I have a series of txt files formatted in the same way. The first few rows are all about file information. There are no variable names. As you can see spaces between factors are inconsistent but Columns are left-aligned or right-aligned.I know SAS could directly read data with this format and wonder if R provide any function similar.
I tried read.csv function to load these data and I want to save them in a data.frame with 3 columns, while it turns out the option sep = "\s"(multiple spaces) in the function cannot recognize regular expression.
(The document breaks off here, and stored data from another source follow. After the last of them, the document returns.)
Simulation summary

With harmonic transition-state theory on optB88-vdW//rev-vdW-DF2, we obtain for the reaction C2H2* → CHC* + H* on Mo/N-terminated β-Mo2N(001) (remark: the same calculation in rev-vdW-DF2 missed its lab check on barriers) a log10 of the forward rate constant in s⁻¹ (200 °C) of 9.6, a log10 of the forward rate constant in s⁻¹ (300 °C) of 10.2, a log10 of the forward rate constant in s⁻¹ (400 °C) of 10.6, a log10 of the backward rate constant in s⁻¹ (300 °C, per site at unit coverages) of 8.3 and a log10 of the reaction probability per collision from the gas (300 °C) of 0.0.
Calculations on O replacing C in the Ti₃AlC(001) / a-HfO₂ / Ti₃AlC(001) stack (depth in electrode 2.0 Å (from interface 1), coordination 6 Ti, sheet density 7.2×10¹³ cm⁻²) with DFT (PBEsol) (remark: one site in one model; not checked against measurements) yield a formation energy at the electrode's Fermi level (against O2 molecules and graphite) of -3.38 eV.
Calculations on NH₃ on Rh(111) with 6.0 preadsorbed Cl atoms per nm² (slab area 1.01 × 10⁻¹⁴ cm² per cell) with r2SCAN+rVV10//rev-vdW-DF2 (remark: the same calculation in rev-vdW-DF2 missed its lab check on clean surfaces; the slab's lower magnetic state isn't used) yield an adsorption energy (negative if bound) of -1.53 eV and a change in adsorption energy from the clean surface (positive if weaker) of -0.28 eV.
Calculations on an added Al atom in a-Y₂Si₂O₇ (charge state +3, EF at midgap, averaged over the lowest-energy site of each cell) with r2SCAN+rVV10 on r2SCAN geometries (remark: not checked against measurements; a learned potential made the glass) yield a solution energy (against bulk Al) of -3.58 eV and a solution energy (against a free Al atom) of -7.32 eV.
With r2SCAN+rVV10, we obtain for Ir ad-cluster of 6 atoms on Cu(111) (lowest-energy isomer identified, without surface reaction) (remark: this method missed its lab check; a larger cell may hold a lower, longer shape) a binding energy per atom against isolated adatoms (positive if bound) of 1.80 eV, an energy per atom relative to the bulk metal of 1.59 eV, a binding energy per atom against free atoms (positive if bound) of 5.99 eV, an energy to split into adsorbed clusters of 4 and 2 atoms of 2.99 eV and an energy to split into adsorbed clusters of 3 and 3 atoms of 3.84 eV.
With r2SCAN on r2SCAN+rVV10 geometries, we obtain for a C atom (in C2H6In; bonded to 3 H and In; one of 2 alike) of reacted InMe3 (split into C2H6In (on N) and CH3 (on Si)) on amorphous Si3N4 with 4.3 NH2 and 4.3 NH per nm² (coverage 0.86 per nm²) (remark: one small patch, and a learned potential made the glass; the surface is metastable, as it has a lower form; other products may be lower) a Bader charge of C (ground state) of -0.36 e, a Bader charge of C (with the core hole, counting its charge) of -1.21 e, an adsorbate's gain of Bader electrons with the core hole (which overstates the charge transfer) of 0.18 and a range of the initial-state C 1s shifts over the like atoms (highest less lowest) of 0.10 eV.
Calculations on electron-impact dissociative attachment of CF₃CH₂CHF₂ gas forming CHF₂CHCF₃ and H⁻ (parent molecule: 1,1,1,3,3-pentafluoropropane) with r2SCAN-D4//ωB97X-D3(BJ) (remark: not checked against measurements) yield a thermochemical threshold energy at 0 K of 3.52 eV.
With rev-vdW-DF2, we obtain for BHCl2 adsorbed on Mo(321) (remark: some starts fell apart, so it may be short-lived) a shortest bond from adsorbate Cl to surface Mo of 2.51 Å, a shortest bond from adsorbate B to surface Mo of 2.33 Å, a shortest bond from adsorbate H to surface Mo of 2.00 Å, a longest Cl-B bond length within the adsorbate of 1.98 Å and a B-H bond length within the adsorbate of 1.27 Å.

So I tried to read these data in a variable first and use substr function to split them as following. step1
Factor<-data.frame(substr(Share$V1,1,9),substr(Share$V1,9,14),as.numeric(substr(Share$V1,15,30)))
step2
But this is quite unintelligent, and need to count the spaces between. I wander if there is any method to directly load data as three columns.
> Factor
F T S
1 +B2P A 1005757219
2 +BETA A 826083789
We can use read.table
to read it as 3 columns
read.table(text=as.character(Share$V1), sep="", header=FALSE,
stringsAsFactors=FALSE, col.names = c("FactorName", "Type", "Share"))
# FactorName Type Share
#1 +B2P A 1005757219
#2 +BETA A 826083789
#3 +E2P A 499237181
#4 +EF2P A 38647147
#5 +EFCHG A 866171133
#6 +IL1QNS A 945726018
#7 +INDMOM A 862690708
Another option would be to read it directly from the file, skip
ping the header line and change the column names
read.table("yourfile.txt", header=FALSE, skip=1, stringsAsFactors=FALSE,
col.names = c("FactorName", "Type", "Share"))